The art of rap
Is God using a mainstream hip-hop artist to further His Kingdom?
By Kurt Armstrong | Wednesday, July 20, 2011
When my friend Lyle stopped by for breakfast recently, he picked up Decoded from my stack of books and asked, “What's an Alberta farm boy like you doing reading a book about larger-than-life New York hip-hop?"
Good question. Truth is, I don't know anything about rap music. I usually listen to a lot of roots and rock music, but I've completely ignored hip-hop because it's been impossible for me to get past the violence, drugs, misogyny and bravado that pervades much of the genre. But after hearing Canadian hip-hop artist Shad deliver a lecture about the poetry and tradition in rap music, I started to dip my toes into mainstream hip hop by signing out a stack of CD's from the library and reading Jay-Z's Decoded.
Jay-Z is arguably the biggest name in the hip-hop industry. Besides being a rapper, he's also an entrepreneur and businessman, part owner of the New Jersey Nets, founder of a record label and owner of his own clothing line - a far cry from the Brooklyn housing projects where he grew up. Decoded is Jay-Z's story about his climb to wealth and fame, but much of it is told through verse. Between each chapter, the book includes lyrics to some of his songs that he “decodes" with footnotes, explaining the social, political, cultural and historical meaning behind the poetry.
The first thing you'll notice is that this book is beautifully designed, full of photos and sketches illustrating his stories and songs. And even if you're not a hip-hop fan, this is an interesting book because Jay-Z is an excellent storyteller. He talks a lot about living in poverty, the days when he spent most of his time out on the streets selling drugs. He doesn't brag about the glory of being a drug dealer: he says that boasting about dealing “without talking about waking up in the middle of the night from a dream about the friend you watched die...is a lie so deep it's criminal." But he puts his experience in a social context of poverty and racism, where desperate times call for desperate measures.
But biography is only one aspect of the book.
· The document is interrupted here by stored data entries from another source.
Al₂GaBAs₄ (space group R3m) by PBEsol → elastic stiffness c33 179.6 GPa, elastic stiffness c44 40.17 GPa, Poisson's ratio from the Hill-averaged bulk and shear moduli 0.258, HV (empirical estimate) 6.870 GPa, speed of sound (longitudinal, polycrystalline) 5.629 km/s, vt (polycrystal) 3.215 km/s
strontium palladium aluminum silicide (SrPdAlSi₂) (space group I-4m2) by PBEsol → elastic stiffness c33 190.3 GPa, elastic stiffness c44 66.39 GPa, isotropically averaged Drude plasma energy 4.323 eV, in-plane Drude plasma frequency 4.661 eV, c-axis Drude plasma frequency 3.553 eV, direction-averaged ρλ 20.37 10⁻¹⁶ Ω m²
magnesium lutetium arsenide (Mg₂LuAs₂) (space group P-3m1) by r2SCAN → elastic stiffness c33 121.1 GPa, elastic stiffness c44 56.28 GPa, Poisson's ratio from the Hill-averaged bulk and shear moduli 0.268, speed of sound (longitudinal, polycrystalline) 4.671 km/s, vt (polycrystal) 2.631 km/s, elastic-constant Debye temperature TD 313.5 K
CsKS (space group R-3m) by PBEsol → elastic stiffness c33 24.68 GPa, elastic stiffness c44 9.96 GPa, Poisson's ratio from the Hill-averaged bulk and shear moduli 0.302, speed of sound (longitudinal, polycrystalline) 3.021 km/s, vt (polycrystal) 1.610 km/s, elastic-constant Debye temperature TD 159.4 K
MoTiSe₃Te (space group P3m1) by rev-vdW-DF2 → elastic stiffness c33 47.52 GPa, elastic stiffness c44 8.91 GPa, Poisson's ratio from the Hill-averaged bulk and shear moduli 0.278
vanadium boride (VB₃) (space group R-3m) by PBEsol → elastic stiffness c33 263.0 GPa, elastic stiffness c44 222.1 GPa, Poisson's ratio from the Hill-averaged bulk and shear moduli 0.206, speed of sound (longitudinal, polycrystalline) 10.80 km/s, vt (polycrystal) 6.567 km/s, elastic-constant Debye temperature TD 1070 K
In₂BP₃ (space group I-4m2) by PBEsol → elastic stiffness c33 155.3 GPa, elastic stiffness c44 48.71 GPa, Poisson's ratio from the Hill-averaged bulk and shear moduli 0.297, HV (empirical estimate) 6.088 GPa, speed of sound (longitudinal, polycrystalline) 5.505 km/s, vt (polycrystal) 2.958 km/s
Pt-Cu-Sn compound PtCu₂Sn₂ (space group P-6m2) by PBEsol → elastic stiffness c33 225.7 GPa, elastic stiffness c44 28.19 GPa, isotropically averaged Drude plasma energy 5.141 eV, in-plane Drude plasma frequency 5.368 eV, c-axis Drude plasma frequency 4.656 eV, direction-averaged ρλ 15.75 10⁻¹⁶ Ω m²
Hf-Ru-Pt compound Hf₃Ru₂Pt (space group P4/mmm) by PBEsol → elastic stiffness c33 243.8 GPa, elastic stiffness c44 71.56 GPa, Poisson's ratio from the Hill-averaged bulk and shear moduli 0.360, speed of sound (longitudinal, polycrystalline) 4.353 km/s, vt (polycrystal) 2.035 km/s, elastic-constant Debye temperature TD 265.4 K
Ti-Ga-Sn compound Ti₄GaSn (space group P-6m2) by HSE12s → elastic stiffness c33 278.6 GPa, elastic stiffness c44 73.05 GPa, Poisson's ratio from the Hill-averaged bulk and shear moduli 0.262, speed of sound (longitudinal, polycrystalline) 6.151 km/s, vt (polycrystal) 3.492 km/s, elastic-constant Debye temperature TD 449.8 K
Mg-Y-Zn-Pb compound MgYZn₂Pb (space group I-4m2) by PBEsol → elastic stiffness c33 121.0 GPa, elastic stiffness c44 35.82 GPa, Poisson's ratio from the Hill-averaged bulk and shear moduli 0.257, speed of sound (longitudinal, polycrystalline) 3.998 km/s, vt (polycrystal) 2.285 km/s, elastic-constant Debye temperature TD 273.4 K
Pd5Pt (space group P4/mmm) by PBEsol → elastic stiffness c33 257.0 GPa, elastic stiffness c44 81.01 GPa, Poisson's ratio from the Hill-averaged bulk and shear moduli 0.381, speed of sound (longitudinal, polycrystalline) 4.618 km/s, vt (polycrystal) 2.023 km/s, elastic-constant Debye temperature TD 278.2 K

Simulation summary

[PBEsol] Co4TiZrSi4 in C2/m: ΔHf = -0.79 eV/atom
[HSE06@PBE] WMoSe2Te2 in P-6m2, +2% uniaxial deformation along [11-20]: calculated band-gap energy = 1.18 eV
[PBEsol] InKH2O2 in C2: density = 3.776 g/cm³, average nearest-neighbour interatomic distance = 1.480 Å, a = 7.649 Å, cell parameter along the b axis = 7.456 Å, length of lattice vector c = 2.958 Å, conventional-cell β = 101.5 deg
[PBE] Mg3Mn20B6 in Fm-3m: maximum atom-resolved spin moment = 1.500 Bohr magnetons
[PBE] Ba2AlTaO6 in P4/mmm: calculated band-gap energy = 0.92 eV
[PBEsol] Fe2Co3Ni3 in P4mm: calculated band-gap energy = 0.00 eV
[LDA] beta′-AuZn: average volume per atom = 14.9 Å³ per atom; vs experiment: volume 16.23 Å³/atom (diffraction)
[PBEsol] Ge2SSe in R-3m: density = 5.257 g/cm³, average nearest-neighbour interatomic distance = 2.720 Å, a = 3.856 Å, length of lattice vector c = 75.44 Å, avg. NN distance at the Ge site (6 neighbors) = 2.726 Å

Computed values

Bi₃SbTe₆ (R3m, rhombohedral) / hybrid DFT (HSE06) / calculated bandgap: 0.9 eV
Sc₂I₃ (C2/m, monoclinic) / hybrid DFT (HSE06) / calculated bandgap: 0.9 eV
Mg₈Cd₄Zn₄SeS₁₅ (Cm, monoclinic) / r2SCANh / calculated bandgap: 3.4 eV
platinum(II) sulfate (C2/c, monoclinic) / hybrid DFT (HSE06) / calculated bandgap: 3.8 eV
TlNdTe₂ (R3̄m, rhombohedral) / DD-RSH-CAM (remark: 4f levels left out) / calculated bandgap: 0.9 eV
BiSc₁₆In₁₅O₄₈ (R3, rhombohedral) / r2SCANh / calculated bandgap: 3.6 eV
strontium dialuminate (C2/c, monoclinic) / G0W0 with spin-orbit coupling / calculated bandgap: 7.0 eV; vs observed: SrAl4O7 (C2/c): optical gap 5.11 eV (powder, doped with 15% Dy3+, combustion synthesis, UV absorption)
ScZrOs₂ (Fm3̄m, cubic) / DFT (r2SCAN) / calculated bandgap: 0.0 eV
Sr₈V₆O₁₉ (C2/m, monoclinic) / hybrid DFT (HSE06) / calculated bandgap: 0.0 eV
BaMgO₂ (Cmcm, orthorhombic) / DFT (r2SCAN) / calculated bandgap: 3.7 eV
wurtzite-derived magnesium germanium nitride / evGW0 / calculated bandgap: 4.9 eV; vs observed: MgGeN2 (Pna21): band gap 4.28 eV (film, optical transmittance)
Sr2AsBr (R-3m) / hybrid DFT (HSE06) / calculated bandgap: 2.1 eV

[r2SCAN] CsNdW2O8 (C2/c, No. 15), neutral vacancy on the W sublattice, W-rich: energy of formation = 13.35 eV
[r2SCAN] TaCo47Ga16 (Fmm2): mass density = 9.09 g cm⁻³, energy above the lowest-energy combination of other phases = 20 meV/atom, crystal binding energy relative to isolated atoms = 4.40 eV/atom, density of states at the Fermi energy = 0.64 per eV per atom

Calculated properties

compound; space group; system; functional; remark; result
ordered Zr₀.₅Ti₀.₅PtSi; R3m; -; DFT-PBEsol; -; formation energy -1.0 eV/atom
ScIn2Al2N5; Cm; -; DFT-HSE06; -; calculated band gap 2.7 eV
Rh₄NiZnIn₂; P4/mmm; -; DFT-PBEsol; -; "density of states within about 0.4 eV of the Fermi level 0.731 states/eV per atom; spin polarisation near the Fermi level -35.58 %; largest spin moment on one atom 0.892 μB"
Pt₂Al₃; -; film, in (112̄0) orientation,, approx. thickness 8 Å, Ge instead of the outermost Al; DFT-HSE06; -; density of states within about 0.2 eV of the Fermi level 0.239 states/eV per atom
(100) Tl₂MnSiSe₄ surface; I4̄2m; thickness t = 7.9 Å; HISS; not the ground state; largest spin moment on one atom 4.602 μB
Cr₂AlC (chromium aluminium carbide); R3m; (112̄0) face, thickness t = 4.2 Å; PET-OMat-S (machine-learned potential); -; surface energy 2.7 J/m2
(100) La₅NS₄ surface; R3̄m; thickness t = 13.6 Å; r2SCAN+D3(BJ); -; work function 3.5 eV
(101) MoCr₈ surface; I4/mmm; thickness t = 10.8 Å; DFT-r2SCAN; -; density of states within about 0.2 eV of the Fermi level 0.850 states/eV per atom
Hf₂Pt₉Ga; P4/mmm; -; HISS; -; density of states within about 0.4 eV of the Fermi level 0.281 states/eV per atom
Sn₅Ge₇; P4̄m2; Ge-site B (site 4 of 4), sublattice concentration 1/14; DFT-r2SCAN; -; density of states within about 0.4 eV of the Fermi level 0.129 states/eV per atom
ZrVAg₂Ga₄; P4mm; -; MACE-MPA-0 (machine-learned potential); -; volume 17 Å³/atom
ordered Sc₀.₆₂₅In₀.₃₇₅N; Fmm2; -; DFT-HSE06; -; "calculated widest gap near the Fermi level 2.531 eV; calculated gap between filled and empty levels 2.531 eV"
TiTe₂ (titanium(IV) telluride); P6₃mc; neutral H in an interstitial position, in the tellurium-rich limit, using a cell of 24 atoms; MACE-MPA-0 (machine-learned potential); doubtful: it includes the strain energy of another functional's geometry; formation energy 0.5 eV
Ta2Ni3Rh; Amm2; -; optPBE-vdW; -; formation energy -0.4 eV/atom
åkermanite-type Sr₂CuSi₂O₇; -; O-site N (site 1 of 3), doped with 7.14% nitrogen; DFT-HSE06; -; "lattice constant a 8.142 Å; lattice constant c 5.122 Å; mean distance from the doped site to its 2 nearest neighbours 1.731 Å; change in volume per atom 1.361 %"
Pt₂CuAl; P4/mmm; Pt-site Zn, sublattice concentration 1/16; DFT-r2SCAN; -; density of states within about 0.4 eV of the Fermi level 0.207 states/eV per atom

Cu<sub>3</sub>Al<sub>5</sub> (space group C2/m)
functional: optB86b-vdW
calculated band gap E<sub>g</sub>: 0.0 eV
AlB2-type tantalum diboride by HSE06+D3 -> Debye temp. 697 K; vs experiment: Debye temperature = 452 K (calorimetric, low temperature, acoustic modes only convention, low-temperature heat capacity)
delafossite silver indium oxide (R-3m, #166) by revPBE -> theoretical minimum vertical gap between the valence and conduction bands 0.88 eV; vs experiment: smallest direct gap = 3.0 eV (3-layer polytype, powder, diffuse reflectance)
BaTm2ZnO5 (Pnma) by r²SCAN+D4 -> volume per atom 13.2 Å³/atom; vs experiment: volume = 13.57 Å³/atom (diffraction)
Cs2CO3 (P21/c) by r²SCAN+rVV10 (remark: it relaxed far from the starting structure) -> theoretical band gap 4.05 eV
scheelite-type sodium metaperiodate (I41/a, #88) by LDA -> theoretical band gap 1.74 eV
dibismuth trimolybdenum dodecaoxide (Bi2Mo3O12) (P21/c, #14) by r²SCAN+D3 (remark: D3 may have made this false) -> unit-cell parameter a 7.684 Å, b lattice parameter 11.409 Å, c-axis length 11.869 Å, unit-cell angle β 114.92 °
rock-salt ytterbium(II) sulfide (Fm-3m, #225) by vdW-DF-cx (remark: the same as without the splitting, since it is a metal in vdW-DF-cx) -> maximum phonon frequency at Γ with the non-analytical term correction 240 cm^-1; vs experiment: zone-centre LO phonon = 276 cm⁻¹ (77 K, IR)
neodymium zirconium oxide (Nd2Zr2O7) (Fd-3m, #227) by r²SCAN, harmonic -> maximum phonon frequency at Γ with the non-analytical term correction 752 cm^-1
MnP-type platinum monosilicide by r²SCAN+D3 -> volume per atom 14.8 Å³/atom; vs experiment: volume = 14.95 Å³/atom (diffraction)
hcp zinc metal by HSEsol -> C33 70.1 GPa, C44 42.2 GPa, C66 83.6 GPa; vs experiment: C33 = 63.47 GPa (hcp, single crystal, 295 K, adiabatic), C44 = 38.3 GPa (hcp), C66 = 63.6 GPa (single crystal, 295 K, ultrasonic pulse)
rock-salt CrN (Fm-3m) by HSEsol -> theoretical band gap 1.33 eV
C15 NbCo2 by revPBE -> volume per atom 12.9 Å³/atom; vs experiment: volume = 12.95 Å³/atom (diffraction)
powellite (calcium molybdenum oxide) by HSEsol -> optical permittivity ε_opt 3.61
thenardite-type cadmium orthosilicate by rVV10 -> B0 118 GPa; vs experiment: bulk modulus = 119.5 GPa (thenardite structure, high-pressure structure refinement)
A-type dipraseodymium trioxide by LDA -> volume per atom 15.2 Å³/atom; vs experiment: Pr2O3 (P321): volume = 15.40 Å³/atom (diffraction)
SbTeI (C2/m) by revPBE (remark: it relaxed far from the starting structure) -> E_form -0.25 eV/atom; vs experiment: formation enthalpy = -55.9 kJ/mol (at 298 K, by electromotive force measurements)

Jay-Z also defends rap as poetry and helps make sense of some of the offensive content in the music. “The problem," he says, “isn't with the rap or the rapper or the culture. The problem is that so many people don't even know how to listen to the music."
When he walks us through the meaning of his songs and exegetes his own poetry, it immediately becomes clear that his music works on so many layers. Rap, he says, tells stories of real life. “We came out of the generation of black people who finally got the point: No one's going to help us. Not even our fathers stuck around."
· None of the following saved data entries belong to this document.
We ran r2SCAN+rVV10 on hexagonal Sc3Zr4S7 (P-6) and found that its V_avg (vs. Li, lower cutoff 0.05 V) is 0.26 V, its specific capacity for lithium down to 0.05 V is 518 mAh/g and its volume change on Li uptake down to 0.05 V is 94 %.
We ran r2SCAN+rVV10 on hexagonal Nb3S4 (P6_3mc) and found that its V_avg (vs. Li, lower cutoff 0.05 V) is 1.12 V, its specific capacity for lithium down to 0.05 V is 527 mAh/g and its volume change on Li uptake down to 0.05 V is 90 %.
When monoclinic Cu4Ti3O8 (P2/m) is calculated with r2SCAN meta-GGA, the V_avg (vs. Li, lower cutoff 0.05 V) is 0.97 V, the specific capacity for lithium down to 0.05 V is 816 mAh/g and the volume change on Li uptake down to 0.05 V is 59 %.
We ran r2SCAN meta-GGA on thiospinel FeSc2S4 and found that its V_avg (vs. Li, lower cutoff 0.05 V) is 0.79 V, its specific capacity for lithium down to 0.05 V is 783 mAh/g and its volume change on Li uptake down to 0.05 V is 68 %.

compound  space group  theory  result
Cr23C6  No. 225  r2SCAN  Cr–C nearest-neighbor distance 2.13 Å; shortest Cr–Cr bond length 2.42 Å
Cr2Ta2O11  R-3m  r²SCAN+rVV10  Cr–O nearest-neighbor distance 1.57 Å; Ta–O nearest-neighbor distance 1.90 Å
AuAlTe2  Ibam  r²SCAN+rVV10  Au–Te nearest-neighbor distance 2.60 Å; Al–Te nearest-neighbor distance 2.65 Å
Sr2Ru3O10  No. 2  r2SCAN  Ru–O nearest-neighbor distance 1.78 Å; Sr–O nearest-neighbor distance 2.49 Å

Computed values

Calculations on a surface Co atom (bonded to 7 Si, and to Ta of the adsorbate; 0.2 Å below the adsorbate-free surface's top heavy atom) beside reacted Ta(NMe2)5 (split into C8H24N4Ta (on Co and Si) and C2H6N (on Si)) on bare CoSi2(111), ending in a Si-Co-Si trilayer (coverage 0.91 per nm²) with r2SCAN ΔSCF on r2SCAN+rVV10 geometries (remark: its lab check passed, but had no case like this; its calibration, in a metal, may not carry over; other products may be lower) yield a Co 2p3/2 binding energy (referenced to the Fermi level, calibrated to one measured line) of 778.53 eV.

Rap's bravado reflects the survival of the abandoned, the competitiveness of everyday life on the streets, but it's also a game, manufacturing a persona who expresses thoughts and feelings that listeners will identify with.
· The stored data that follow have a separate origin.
First-principles data

At the r2SCAN level, rhombohedral Zn4KSb3O12 in R3 shows a crystal density of 5.67 g/cm³, an E_hull (compound itself excluded from the hull) of -17 meV per atom and a cohesion energy of 4.07 eV per atom.

When Cu3ErS3 (trigonal, P-3) is measured, the density is 6.16 g/cm³ (X-ray density). According to r2SCAN, rhombohedral Cu3ErS3 in R-3 has a crystal density of 6.27 g/cm³ and an E_hull (compound itself excluded from the hull) of -2 meV per atom.

At the r2SCAN level, perovskite CrCaO3 shows a crystal density of 4.45 g/cm³, an E_hull (compound itself excluded from the hull) of 32 meV per atom and a cohesion energy of 5.49 eV per atom.

According to r2SCAN, tetragonal OsNb2B2 in P4/mnc has a crystal density of 11.06 g/cm³, an E_hull (compound itself excluded from the hull) of 24 meV per atom, a cohesion energy of 7.34 eV per atom and a DOS(E_F) of 0.45 per eV per atom.

According to r2SCAN+rVV10, Li2Tl2GeTe4 in Ibam has a crystal density of 6.04 g/cm³, an E_hull (compound itself excluded from the hull) of 34 meV per atom and a cohesion energy of 2.97 eV per atom.

According to r2SCAN, Zr2TiC2 in C2/m has a crystal density of 5.80 g/cm³, an E_hull (compound itself excluded from the hull) of 65 meV per atom, a cohesion energy of 7.08 eV per atom and a DOS(E_F) of 0.35 per eV per atom.

Measurements on BiAgTe2 (room-temperature phase, hexagonal) find a density of 8.3 g/cm³ (298 K, not thermodynamically stable, X-ray). According to r2SCAN, rhombohedral BiAgTe2 in R-3m has a crystal density of 8.01 g/cm³, an E_hull (compound itself excluded from the hull) of 26 meV per atom and a cohesion energy of 2.61 eV per atom.

When FeLiPO4 (Pnma) is measured, the density is 3.6 g/cm³ (triphylite). At the r2SCAN+U level, triphylite (FeLiPO4) shows a crystal density of 3.60 g/cm³ and an E_hull (compound itself excluded from the hull) of -14 meV per atom.

In experiments on SnFeCu2Se4 (I-42m), the density is 5.6 g/cm³ (tetragonal). According to r2SCAN, tetragonal SnFeCu2Se4 in I-42m has a crystal density of 5.58 g/cm³, an E_hull (compound itself excluded from the hull) of 28 meV per atom and a cohesion energy of 3.59 eV per atom.

According to r2SCAN, Sc3MgIr2 in P4/mmm has a crystal density of 7.76 g/cm³, an E_hull (compound itself excluded from the hull) of 31 meV per atom, a cohesion energy of 5.46 eV per atom and a DOS(E_F) of 0.37 per eV per atom.

According to r2SCAN, triclinic TiZrCa2Si2O10 in P-1 has a crystal density of 3.73 g/cm³, an E_hull (compound itself excluded from the hull) of 10 meV per atom and a cohesion energy of 6.64 eV per atom.

At the r2SCAN+rVV10 level, orthorhombic Bi3Sc4Te in Cmmm shows a crystal density of 7.36 g/cm³, an E_hull (compound itself excluded from the hull) of 13 meV per atom, a cohesion energy of 4.36 eV per atom and a DOS(E_F) of 0.31 per eV per atom.

According to vdW-DF-cx, InAlS2 in P3m1 has a crystal density of 3.29 g/cm³ and an E_hull (compound itself excluded from the hull) of 150 meV per atom.

When ZnSiAs2 (I-42d) is measured, the density is 4.7 g/cm³ (chalcopyrite). At the r2SCAN level, chalcopyrite ZnSiAs2 shows a crystal density of 4.71 g/cm³, an E_hull (compound itself excluded from the hull) of -107 meV per atom and a cohesion energy of 3.24 eV per atom.

At the r2SCAN level, tetragonal Au2BeGeSe4 in I-4 shows a crystal density of 7.23 g/cm³, an E_hull (compound itself excluded from the hull) of 131 meV per atom and a cohesion energy of 3.33 eV per atom.

According to r2SCAN+U, monoclinic AlNiTeO6 in Pc has a crystal density of 5.78 g/cm³ and an E_hull (compound itself excluded from the hull) of 55 meV per atom.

“I like leaving the listener without an easy answer," Jay-Z says, recalling Flannery O'Connor's remark that art should resist easy interpretation. You need to listen to a good song over and over again, says Jay-Z, before you can begin to make sense of it. “Great rap should have all kinds of unresolved layers that you don't necessarily figure out the first time you listen to it. Instead it plants dissonance in your head." There's serious storytelling and social commentary going on, but you have to work to find it, which is why rap is so often misunderstood. “The Fox News dummies," he says, “They wouldn't know art if it fell on them."
I trust that God is at work everywhere we turn - as Erasmus said, “Bidden or unbidden, God is present" - and that He can use our half-hearted, failure-prone efforts to further His Kingdom. Jay-Z says he believes in God, but he doesn't make any claim to be Christian. However, that doesn't mean God can't use Jay-Z's music for His own purposes. Scripture is full of prophetic messages that use jarring images and words to challenge our complacency and give voice to the suffering.
Jay-Z never claims to be a prophet, but like the Old Testament prophets, his music can be provocative, confrontational, and disorienting. Whether or not Jay-Z sees his work as spiritual, it seems clear to me that God's hand is at work in the challenging music of this hip-hop superstar.
Kurt Armstrong is the book reviews coordinator for ChristianWeek and the author of Why Love Will Always Be A Poor Investment (Wipf & Stock).